FlamesNation Mailbag: Closing out March’s mailbags with a look towards the off-season

Photo credit:Mike Gould
Ryan Pike
3 months ago
Friends, the Calgary Flames have just a dozen games remaining on their 2023-24 regular season schedule. With their playoff hopes faint (and getting fainter by the day, unfortunately), the minds of fans appear to be focused on the club’s future and off-season.
Let’s close out our March run of mailbags!
I’m a paranoid type, so I don’t think there are every any true coincidences.
But I think the Flames collecting players from the Russian sphere of influence is due to a mixture of availability and opportunity. If you look in the Flames’ system, right now they have 10 Russian-born players and two Belarusian-born players on their reserve list. If you’re trying to help players succeed, having them surrounded by players they can relate and communicate with is really important, especially if you’re trying to help players learn skills, tactics, team culture, and a bunch of other things. (See how the Flames have utilized their talented Swedes to support each other, as well as attract other Swedes. That’s kind of how it looks when it works well.)
So the Flames have had the opportunity to collect a bunch of talented Russians and Belarusians over the past few years, and because of that they’ve opted to collect a few. We’ll see how this tactic works out, but a few of them have definitely adapted well to pro hockey and made the Flames and Wranglers tougher to play against.
In terms of Wranglers additions: In addition to Joni Jurmo, who’s joining the Wranglers on Tuesday (via Postmedia’s Danny Austin), I would expect to see WHL forward Parker Bell (who’s already on an NHL deal) to join the Wranglers this coming week as his Tri-City Americans have finished their WHL campaign.
After that, keep an eye on what happens with Samuel Honzek and Jaden Lipinski as the Vancouver Giants traverse the WHL playoffs. The Giants have a tough first-round match-up on the books against the Everett Silvertips and I suspect that if their season ends, they’ll explore moving one or both of those youngsters to the Wranglers to continue their development. The nice thing about the Flames having the Wranglers in town is that they can collect some players whose junior seasons have ended and get a head start on their summer development work by giving them a few days (or weeks, depending on each player’s situation) with the AHL group.
Aside from the NHL Draft in Las Vegas, I have no set travel plans for the off-season as of yet.
I would be fascinated to see what the Flames’ data crew has on Yegor Sharangovich’s game. He’s been a superb offensive winger this season and he’s shown the ability to find quiet areas of the ice, get open for scoring opportunities, and to bury those chances. As a centre, he’s been fine, but his time up the middle has definitely slowed his offensive output a bit.

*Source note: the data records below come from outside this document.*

Simulation summary

Compound, Case, Functional, Remark, Initial-state ΔBE(O 1s) vs. the O mean in the defect-free film [eV], "O 1s BE shift (initial state only, same atom, defective minus pristine) [eV]"
amorphous InGaZnO4 (cooled at 270 K/ps), "O atom (bonded to 1 In and 2 Ga; 3.01 Å from the defect) at interstitial H (charge -1; as a hydroxyl; nearest metals Ga at 2.2 Å, Ga at 2.3 Å, Ga at 2.6 Å, Zn at 2.7 Å and Ga at 2.8 Å)", r2SCAN, "not checked against measurements; a learned potential made the glass; metals trap two of the electrons, and in HSE06 such forms are almost never as stable as charge +1; includes a lasting rearrangement of the glass; without the cell's charged background, about 0.2 eV higher per unit of positive charge; with the core hole its sign may differ", 0.14, 0.12
amorphous Ga2O3, "O atom (bonded to 2 Ga; to 3 Ga without the defect; 1.92 Å from the defect) at interstitial H (charge +1; as a hydroxyl; nearest metals Ga at 2.4 Å, Ga at 2.5 Å, Ga at 2.7 Å, Ga at 3.1 Å and Ga at 3.3 Å)", r2SCAN, "not checked against measurements; a learned potential made the glass; includes a lasting rearrangement of the glass; without the cell's charged background, about 0.2 eV higher per unit of positive charge; with the core hole its sign may differ", -0.74, -1.08
"indium gallium oxide (amorphous, 1 In per 1 Ga)", "O atom (bonded to 2 In and 1 Ga; 2.88 Å from the defect) at interstitial H (charge -1; as H on metal; nearest metals In at 1.8 Å, Ga at 2.7 Å, In at 2.8 Å, Ga at 2.9 Å and Ga at 3.1 Å)", r2SCAN, "not checked against measurements; a learned potential made the glass; usually not the lowest form at this charge; without the cell's charged background, about 0.2 eV higher per unit of positive charge; with the core hole its sign may differ", -0.23, -0.13
"amorphous mixed oxide of indium, gallium and zinc in the atomic proportions 5:1:3", "O atom (bonded to 1 In, 1 Ga and 2 Zn; 3.09 Å from the defect) at an O vacancy (charge 0; the missing O was bonded to 1 Ga and 2 Zn; nearest metals Ga at 1.6 Å, Zn at 1.7 Å, Zn at 1.7 Å, Zn at 3.0 Å and Zn at 3.2 Å)", r2SCAN, not checked against measurements; a learned potential made the glass; with the core hole its sign may differ, -0.09, -0.01
"indium zinc oxide (amorphous, 1 In per 2 Zn)", "O atom (bonded to 2 In and 2 Zn; 3.00 Å from the defect) at an O vacancy (charge +2; the missing O was bonded to 3 In and 1 Zn; nearest metals In at 2.3 Å, Zn at 2.5 Å, In at 2.7 Å, In at 3.2 Å and In at 3.3 Å)", r2SCAN, "not checked against measurements; a learned potential made the glass; without the cell's charged background, about 0.2 eV higher per unit of positive charge; with the core hole its sign may differ", 0.19, 0.11
"amorphous mixed oxide of indium, gallium and zinc in the atomic proportions 2:1:3", "O atom (bonded to 2 In and 2 Zn; 3.81 Å from the defect) at interstitial H (charge -1; as H on metal; nearest metals Zn at 1.6 Å, Zn at 1.9 Å, Zn at 2.1 Å, Zn at 2.3 Å and Zn at 3.0 Å)", r2SCAN, "not checked against measurements; a learned potential made the glass; usually not the lowest form at this charge; without the cell's charged background, about 0.2 eV higher per unit of positive charge; with the core hole its sign may differ", 0.19, -0.17
"amorphous mixed oxide of indium, gallium and zinc in the atomic proportions 2:1:1", "O atom (bonded to 1 Ga and 2 Zn; 3.63 Å from the defect) at interstitial H (charge -1; as H on metal; nearest metals Ga at 1.7 Å, Ga at 1.7 Å, Ga at 2.8 Å, Ga at 3.1 Å and Zn at 3.3 Å)", r2SCAN, "not checked against measurements; a learned potential made the glass; usually not the lowest form at this charge; without the cell's charged background, about 0.2 eV higher per unit of positive charge; with the core hole its sign may differ", -0.44, 0.09
amorphous In-Ga-Zn oxide (In:Ga:Zn = 1:3:2), "O atom (bonded to 3 Ga; 2.84 Å from the defect) at an O vacancy holding two H (charge +2; as one H on metal and a hydroxyl; the missing O was bonded to 2 Ga and 1 Zn; nearest metals Ga at 1.9 Å, Ga at 2.0 Å, Zn at 2.9 Å, Ga at 3.3 Å and Ga at 3.3 Å)", r2SCAN, "not checked against measurements; a learned potential made the glass; without the cell's charged background, about 0.2 eV higher per unit of positive charge; with the core hole its sign may differ", 0.91, 0.36
"indium zinc oxide (amorphous, 1 In per 1 Zn)", "O atom (bonded to 4 Zn; 3.35 Å from the defect) at an O vacancy holding one H (charge +1; as H on metal; the missing O was bonded to 3 In and 1 Zn; nearest metals Zn at 1.9 Å, In at 2.2 Å, In at 2.6 Å, In at 2.7 Å and Zn at 2.7 Å)", r2SCAN, "not checked against measurements; a learned potential made the glass; without the cell's charged background, about 0.2 eV higher per unit of positive charge; with the core hole its sign may differ", -0.18, 0.10
"indium zinc oxide (amorphous, 1 In per 3 Zn)", "O atom (bonded to 2 In and 2 Zn; 3.66 Å from the defect) at an O vacancy (charge 0; the missing O was bonded to 4 Zn; nearest metals Zn at 1.5 Å, Zn at 1.9 Å, Zn at 2.2 Å, Zn at 2.3 Å and Zn at 3.3 Å)", r2SCAN, not checked against measurements; a learned potential made the glass; includes a lasting rearrangement of the glass; with the core hole its sign may differ, -0.01, -0.09
amorphous In-Ga-Zn oxide (In:Ga:Zn = 1:1:2), "O atom (bonded to 1 Ga and 3 Zn; 3.98 Å from the defect) at an O vacancy holding one H (charge -1; as H on metal; the missing O was bonded to 1 Ga and 2 Zn; nearest metals Ga at 1.8 Å, Zn at 2.0 Å, Zn at 2.6 Å, Zn at 3.2 Å and Zn at 3.7 Å)", r2SCAN, "not checked against measurements; a learned potential made the glass; it may ionize in a larger cell; metals trap two of the electrons, and in HSE06 such forms are almost never as stable as charge +1; includes a lasting rearrangement of the glass; without the cell's charged background, about 0.2 eV higher per unit of positive charge; with the core hole its sign may differ", 0.46, 0.04
"amorphous mixed oxide of indium, gallium and zinc in the atomic proportions 4:2:3", "O atom (bonded to 2 In and 2 Zn; 3.26 Å from the defect) at an O vacancy (charge 0; the missing O was bonded to 3 In and 1 Zn; nearest metals In at 1.7 Å, In at 2.1 Å, Zn at 2.4 Å, In at 2.7 Å and Zn at 3.1 Å)", r2SCAN, not checked against measurements; a learned potential made the glass; it may ionize in a larger cell; with the core hole its sign may differ, 0.42, 0.16
"amorphous mixed oxide of indium, gallium and zinc in the atomic proportions 1:2:1", "O atom (bonded to 2 In and 2 Zn; 3.00 Å from the defect) at interstitial H (charge -1; as a hydroxyl; nearest metals Zn at 2.3 Å, Ga at 2.4 Å, Zn at 2.9 Å, In at 2.9 Å and Ga at 3.0 Å)", r2SCAN, "not checked against measurements; a learned potential made the glass; metals trap two of the electrons, and in HSE06 such forms are almost never as stable as charge +1; includes a lasting rearrangement of the glass; without the cell's charged background, about 0.2 eV higher per unit of positive charge; with the core hole its sign may differ", 0.03, -0.01
"indium zinc oxide (amorphous, 1 In per 5 Zn)", "O atom (neighbours Zn at 1.99 Å (which has 4 O), In at 2.05 Å (5 O), In at 2.12 Å (5 O); 3.88 Å from the defect) at an O vacancy holding two H (charge 0; as two H on metals; the missing O was bonded to 1 In and 3 Zn; nearest metals Zn at 2.0 Å, Zn at 2.1 Å, In at 2.4 Å, Zn at 2.6 Å and Zn at 2.6 Å)", r2SCAN, not checked against measurements; a learned potential made the glass; with the core hole its sign may differ, -0.27, -0.58
"amorphous mixed oxide of indium, gallium and zinc in the atomic proportions 1:3:6", "O atom (bonded to 1 Ga and 2 Zn; 3.85 Å from the defect) at an O vacancy holding one H (charge -1; as H on metal; the missing O was bonded to 1 Ga and 3 Zn; nearest metals Zn at 1.4 Å, Zn at 1.4 Å, Zn at 1.6 Å, Zn at 3.4 Å and Zn at 3.4 Å)", r2SCAN, "not checked against measurements; a learned potential made the glass; metals trap two of the electrons, and in HSE06 such forms are almost never as stable as charge +1; without the cell's charged background, about 0.2 eV higher per unit of positive charge; with the core hole its sign may differ", 0.10, -0.10
"amorphous mixed oxide of indium, gallium and zinc in the atomic proportions 3:1:1", "O atom (bonded to 3 In and 1 Zn; 2.82 Å from the defect) at an O vacancy holding two H (charge +2; as one H on metal and a hydroxyl; the missing O was bonded to 2 In and 2 Zn; nearest metals In at 2.0 Å, Zn at 2.2 Å, In at 2.4 Å, Zn at 2.7 Å and Zn at 3.1 Å)", r2SCAN, "not checked against measurements; a learned potential made the glass; without the cell's charged background, about 0.2 eV higher per unit of positive charge; with the core hole its sign may differ", 0.48, 0.36
"amorphous mixed oxide of indium, gallium and zinc in the atomic proportions 3:1:2", "O atom (bonded to 1 In and 2 Zn; to 2 In and 2 Zn without the defect; 2.67 Å from the defect) at an O vacancy holding one H (charge +1; as H on metal; the missing O was bonded to 3 In and 1 Zn; nearest metals Zn at 1.7 Å, In at 2.2 Å, In at 2.5 Å, In at 2.6 Å and In at 3.4 Å)", r2SCAN, "not checked against measurements; a learned potential made the glass; includes a lasting rearrangement of the glass; without the cell's charged background, about 0.2 eV higher per unit of positive charge; with the core hole its sign may differ", -0.18, -0.26
"amorphous mixed oxide of indium, gallium and zinc in the atomic proportions 4:1:1", "O atom (bonded to 2 In, 1 Ga and 1 Zn; 3.74 Å from the defect) at interstitial H (charge -1; as H on metal; nearest metals In at 1.9 Å, Zn at 2.0 Å, In at 2.0 Å, Ga at 3.2 Å and In at 3.5 Å)", r2SCAN, "not checked against measurements; a learned potential made the glass; usually not the lowest form at this charge; without the cell's charged background, about 0.2 eV higher per unit of positive charge; with the core hole its sign may differ", -0.05, -0.04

Sharangovich has definitely out-performed his current $3.1 million cap hit. My big question is whether this level can be sustained. I imagine Sharangovich’s representation chats with the Flames during the summer regarding his desire to be a Flame for the long-term – it seems to have been a great fit for team and player – and they’ll probably kick around a few contract concepts. The desire to work something out is likely there, but we’ll see if they can reach common ground on term and dollars.

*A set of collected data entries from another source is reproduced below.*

PBE0@PBE predicts that lanthanum orthoniobate [No. 115] has a calculated energy gap of 4.08 eV. In experiments on LaNbO4 (C2/c), the optical gap is 4.35 eV (from a fit that allows for excitons, at an unstated temperature, by diffuse reflectance, on a powder).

compound  symmetry  system  method  result  experimental value
NbW$_6$  Fmmm, #69  -  PBE  lattice parameter along the a axis 3.198 Å; lattice parameter b 4.524 Å; c-axis length 31.71 Å; ρ$_{calc}$ 17.32 g/cc; avg. NN distance r$_{NN}$ 2.752 Å; shortest W nearest-neighbour distance 2.746 Å  -
hexagonal CuSe  -  -0.8% biaxial strain parallel to (0001)  PBEsol  lattice parameter along the a axis 3.929 Å; c-axis length 17.24 Å; ρ$_{calc}$ 6.161 g/cc; avg. NN distance r$_{NN}$ 2.334 Å; shortest Cu nearest-neighbour distance 2.268 Å; maximum distance from Cu to its first-shell neighbors 2.433 Å  unstrained CuSe (covellite type (B18), P63/mmc): a = 3.94, c = 17.25 Å; unstrained CuSe (klockmannite, P63/mmc): density 6.122 g/cm³ (298 K, X-ray density)
Fe$_4$Mn  R$\bar{3}$m, #166  under 4.5 GPa pressure  PBE  lattice parameter along the a axis 2.447 Å; c-axis length 30.07 Å; ρ$_{calc}$ 8.888 g/cc; avg. NN distance r$_{NN}$ 2.444 Å  -
wurtzite CdS  -  uniaxial [11$\bar{2}$0] strain of +2%  PBEsol  lattice parameter along the a axis 4.120 Å; c-axis length 6.687 Å; ρ$_{calc}$ 4.810 g/cc; avg. NN distance r$_{NN}$ 2.527 Å; shortest S nearest-neighbour distance 2.527 Å; maximum distance from S to its first-shell neighbors 2.533 Å  unstrained CdS (P63mc): a = 4.135, c = 6.712 Å (298 K, powder X-ray diffraction), density 4.82 g/cm³ (300 K)
NdNiGe3  Cmmm  -  PBE  lattice parameter along the a axis 4.154 Å; lattice parameter b 21.91 Å; c-axis length 4.185 Å  -
GeSiO$_4$  Cmmm, #65  uniaxial [100] strain of +1.2%  PBE  lattice parameter along the a axis 6.200 Å; lattice parameter b 6.212 Å; c-axis length 2.789 Å; ρ$_{calc}$ 5.093 g/cc; avg. NN distance r$_{NN}$ 1.830 Å; shortest O nearest-neighbour distance 1.804 Å  -
WGeSiO$_6$  P2, #3  -  rev-vdW-DF2  lattice parameter along the a axis 5.385 Å; lattice parameter b 4.998 Å; c-axis length 5.811 Å; ρ$_{calc}$ 4.160 g/cc; avg. NN distance r$_{NN}$ 1.694 Å; angle β between the conventional lattice vectors a and c 103.8 degrees  -
Mn$_6$RuPd  P$\bar{6}$m2, #187  -0.75% biaxial strain parallel to (0001)  PBEsol  lattice parameter along the a axis 5.077 Å; c-axis length 4.002 Å; ρ$_{calc}$ 9.983 g/cc; avg. NN distance r$_{NN}$ 2.401 Å; shortest Ru nearest-neighbour distance 2.541 Å; maximum distance from Ru to its first-shell neighbors 2.544 Å  -
Ag$_2$NiSn  P4/nmm, #129  -1.5% biaxial strain parallel to (001)  PBEsol  lattice parameter along the a axis 4.127 Å; c-axis length 7.534 Å; ρ$_{calc}$ 10.17 g/cc; avg. NN distance r$_{NN}$ 2.695 Å; shortest Ag nearest-neighbour distance 2.701 Å; maximum distance from Ag to its first-shell neighbors 3.315 Å  -
LaSi2TaO8  I-4m2  at 7.5 GPa  PBEsol  lattice parameter along the a axis 6.769 Å; c-axis length 5.933 Å; ρ$_{calc}$ 6.157 g/cc; avg. NN distance r$_{NN}$ 1.725 Å; shortest Ta nearest-neighbour distance 2.102 Å; maximum distance from Ta to its first-shell neighbors 2.142 Å  -
ZnCdAl  P4mm, #99  uniaxial [110] strain of -1%  PBEsol  lattice parameter along the a axis 2.901 Å; c-axis length 6.413 Å; ρ$_{calc}$ 6.302 g/cc; avg. NN distance r$_{NN}$ 2.673 Å; shortest Zn nearest-neighbour distance 2.690 Å; maximum distance from Zn to its first-shell neighbors 2.901 Å  -
SnZrS$_2$  R$\bar{3}$m, #166  -  PBEsol  lattice parameter along the a axis 3.464 Å; c-axis length 24.82 Å; ρ$_{calc}$ 5.292 g/cc; avg. NN distance r$_{NN}$ 2.726 Å; shortest S nearest-neighbour distance 2.556 Å; maximum distance from S to its first-shell neighbors 2.556 Å  -
AgMgAuSn  F$\bar{4}$3m, #216  under 4.5 GPa pressure  PBEsol  lattice parameter along the a axis 6.615 Å; ρ$_{calc}$ 10.28 g/cc; avg. NN distance r$_{NN}$ 2.864 Å; shortest Sn nearest-neighbour distance 2.864 Å; maximum distance from Sn to its first-shell neighbors 2.864 Å; ΔV/V -4.542 %  -
MnFe$_2$V$_2$O$_8$  Cmce, #64  -  PBE+U  lattice parameter along the a axis 6.267 Å; lattice parameter b 11.90 Å; c-axis length 8.483 Å  -
Zr2WSiO8  R3m  +1.5% uniaxial strain along [0001]  r2SCAN  lattice parameter along the a axis 5.903 Å; c-axis length 31.07 Å; ρ$_{calc}$ 2.776 g/cc; avg. NN distance r$_{NN}$ 1.780 Å; shortest Zr nearest-neighbour distance 1.963 Å; maximum distance from Zr to its first-shell neighbors 1.994 Å  -
Mg$_4$NSbCl$_2$  I$\bar{4}$m2, #119  -  PBEsol  lattice parameter along the a axis 5.108 Å; c-axis length 11.90 Å; ρ$_{calc}$ 3.251 g/cc; avg. NN distance r$_{NN}$ 2.400 Å  -
InF3  R-3c  -  PBE  lattice parameter along the a axis 5.542 Å; c-axis length 14.62 Å; ρ$_{calc}$ 4.401 g/cc; avg. NN distance r$_{NN}$ 2.106 Å  a = 5.41, c = 14.377 Å (diffraction), density 4.4 g/cm³
Pd$_2$NiGe$_2$Si  P$\bar{4}$m2, #115  -2.4% biaxial strain parallel to (001)  PBEsol  lattice parameter along the a axis 3.266 Å; c-axis length 7.958 Å; ρ$_{calc}$ 8.703 g/cc; avg. NN distance r$_{NN}$ 2.458 Å; shortest Ge nearest-neighbour distance 2.532 Å; maximum distance from Ge to its first-shell neighbors 2.910 Å  -
PtNi3Si4  Pm  +1% biaxial strain in the (001) plane  PBEsol  lattice parameter along the a axis 5.245 Å; lattice parameter b 3.462 Å; c-axis length 5.611 Å; ρ$_{calc}$ 7.882 g/cc; avg. NN distance r$_{NN}$ 2.305 Å; shortest Ni nearest-neighbour distance 2.246 Å  -
Ti$_4$Pt$_3$NiSi$_8$  Pm, #6  uniaxial [001] strain of +2%  PBE  lattice parameter along the a axis 5.753 Å; lattice parameter b 3.602 Å; c-axis length 11.95 Å; ρ$_{calc}$ 7.127 g/cc; avg. NN distance r$_{NN}$ 2.448 Å; shortest Pt nearest-neighbour distance 2.408 Å  -
Hf$_2$ZrMoN$_4$  P3m1, #156  -  PBEsol  lattice parameter along the a axis 3.041 Å; c-axis length 11.36 Å; ρ$_{calc}$ 10.95 g/cc; avg. NN distance r$_{NN}$ 2.234 Å; shortest Zr nearest-neighbour distance 2.307 Å; maximum distance from Zr to its first-shell neighbors 2.328 Å  -
Li$_6$MnNi$_2$O$_6$  C2/c, #15  -  PBE+U  lattice parameter along the a axis 10.93 Å; lattice parameter b 10.50 Å; c-axis length 5.396 Å; angle β between the conventional lattice vectors a and c 117.0 degrees  -
Ta$_3$NbO$_{10}$  Amm2, #38  -3.6% biaxial strain parallel to (001)  PBEsol  lattice parameter along the a axis 6.874 Å; lattice parameter b 6.888 Å; c-axis length 9.710 Å; ρ$_{calc}$ 5.748 g/cc; avg. NN distance r$_{NN}$ 1.858 Å; shortest O nearest-neighbour distance 1.837 Å  -
WTe2  Pmn21  +1% uniaxial strain along [010]  PBE+D3(BJ)  lattice parameter along the a axis 3.478 Å; lattice parameter b 6.326 Å; c-axis length 13.54 Å; ρ$_{calc}$ 9.791 g/cc; avg. NN distance r$_{NN}$ 2.746 Å; shortest W nearest-neighbour distance 2.710 Å  WTe2 (orthorhombic Td, Pmn21): a = 3.496, b = 6.282, c = 14.073 Å (earlier experimental lattice parameter, on the paper's own axes); unstrained WTe2 (orthorhombic, Pmn21): density 9.43 g/cm³ (298 K)
InGaNSb  P3m1  at 1.5 GPa  PBEsol  lattice parameter along the a axis 3.850 Å; c-axis length 6.548 Å; ρ$_{calc}$ 6.329 g/cc; avg. NN distance r$_{NN}$ 2.174 Å; average of the 4 shortest interatomic distances from the N site 2.194 Å  -
HfSi$_4$C$_3$Ge$_2$  I$\bar{4}$m2, #119  uniaxial [001] strain of -3%  PBEsol  lattice parameter along the a axis 3.429 Å; c-axis length 25.23 Å; ρ$_{calc}$ 5.285 g/cc; avg. NN distance r$_{NN}$ 2.037 Å; shortest Si nearest-neighbour distance 1.918 Å; maximum distance from Si to its first-shell neighbors 1.971 Å  -
Co5Ag2Cu  P3m1  -1.5% biaxial strain in the (0001) plane  PBEsol  lattice parameter along the a axis 2.545 Å; c-axis length 17.06 Å; ρ$_{calc}$ 9.961 g/cc; avg. NN distance r$_{NN}$ 2.465 Å; shortest Co nearest-neighbour distance 2.391 Å; maximum distance from Co to its first-shell neighbors 2.751 Å  -
NiAs-type PtSb  -  -  PBEsol  lattice parameter along the a axis 4.172 Å; c-axis length 5.459 Å; ρ$_{calc}$ 12.79 g/cc; avg. NN distance r$_{NN}$ 2.749 Å  a = 4.13, c = 5.47 Å (NiAs type)
InGaZnO$_4$  Imma, #74  -  PBEsol  lattice parameter along the a axis 6.048 Å; lattice parameter b 6.187 Å; c-axis length 8.656 Å; ρ$_{calc}$ 6.437 g/cc; avg. NN distance r$_{NN}$ 2.022 Å  InGaZnO4 (R-3m): density 6.1 g/cm³ (single crystal, epitaxial film, X-ray reflectivity)
Al$_3$As$_2$PO$_{12}$  C2, #5  -  PBE  lattice parameter along the a axis 8.801 Å; lattice parameter b 5.154 Å; c-axis length 11.36 Å; ρ$_{calc}$ 2.925 g/cc; avg. NN distance r$_{NN}$ 1.667 Å; angle β between the conventional lattice vectors a and c 90.35 degrees  -
B11 TiAg  P4/nmm  +0.75% biaxial strain in the (001) plane  PBE  lattice parameter along the a axis 2.934 Å; c-axis length 8.164 Å; ρ$_{calc}$ 7.361 g/cc; avg. NN distance r$_{NN}$ 2.864 Å; shortest Ag nearest-neighbour distance 2.934 Å; maximum distance from Ag to its first-shell neighbors 2.957 Å  unstrained TiAg (P4/nmm): a = 2.903 Å
W2MoSi6  C2/m  +1% biaxial strain in the (001) plane  PBEsol  lattice parameter along the a axis 12.09 Å; lattice parameter b 4.575 Å; c-axis length 4.507 Å; ρ$_{calc}$ 8.573 g/cc; avg. NN distance r$_{NN}$ 2.593 Å; shortest W nearest-neighbour distance 2.603 Å  -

I would say a little of both. I think the Flames probably recognize what a lot of outsiders do: they’ll need some centre help – again, Sharangovich is probably best served on the wing long-term – and they could probably add to their defensive group with somebody that could be a shutdown compliment to the offensive-minded guys they already have in Rasmus Andersson, Oliver Kylington, MacKenzie Weegar and Daniil Miromanov. You can see the framework of a pretty interesting blueline group, if they can find some defensive minds to compliment them a bit.
In terms of movement, I’m expecting a Jacob Markstrom move. This isn’t informed by any inside info, but the way the whole thing has unfolded, I’m not sure if you can fully repair that relationship once he’s wrapped his mind around a departure. I could be wrong, though. I think the 2024-25 tandem is Dustin Wolf and a veteran of some kind. (Maybe that veteran is Markstrom.) If Markstrom isn’t here, and depending Dan Vladar’s injury status, you probably want a Cam Talbot type goaltender – a reliable, steady vet who won’t break the bank to acquire – to work with Wolf.
And given the team’s many, many talented young AHL wingers – looking at you, Jakob Pelletier and Matt Coronato – I think the Flames would consider moving a winger to open a spot for one of those young guys. Look at it this way: heading into next year’s camp, what’s the pathway for a new face to make the NHL roster? The wings may be the easiest spots to make room.
Again, I have no inside information on this so I’m making educated guesses based on the companies who spend the most on Flames-related programming: I would guess that somebody like Scotiabank, Telus or Rogers are the most likely naming partners. (Given Scotiabank is the naming-rights partner of the Saddledome, I suspect they would have the inside track.)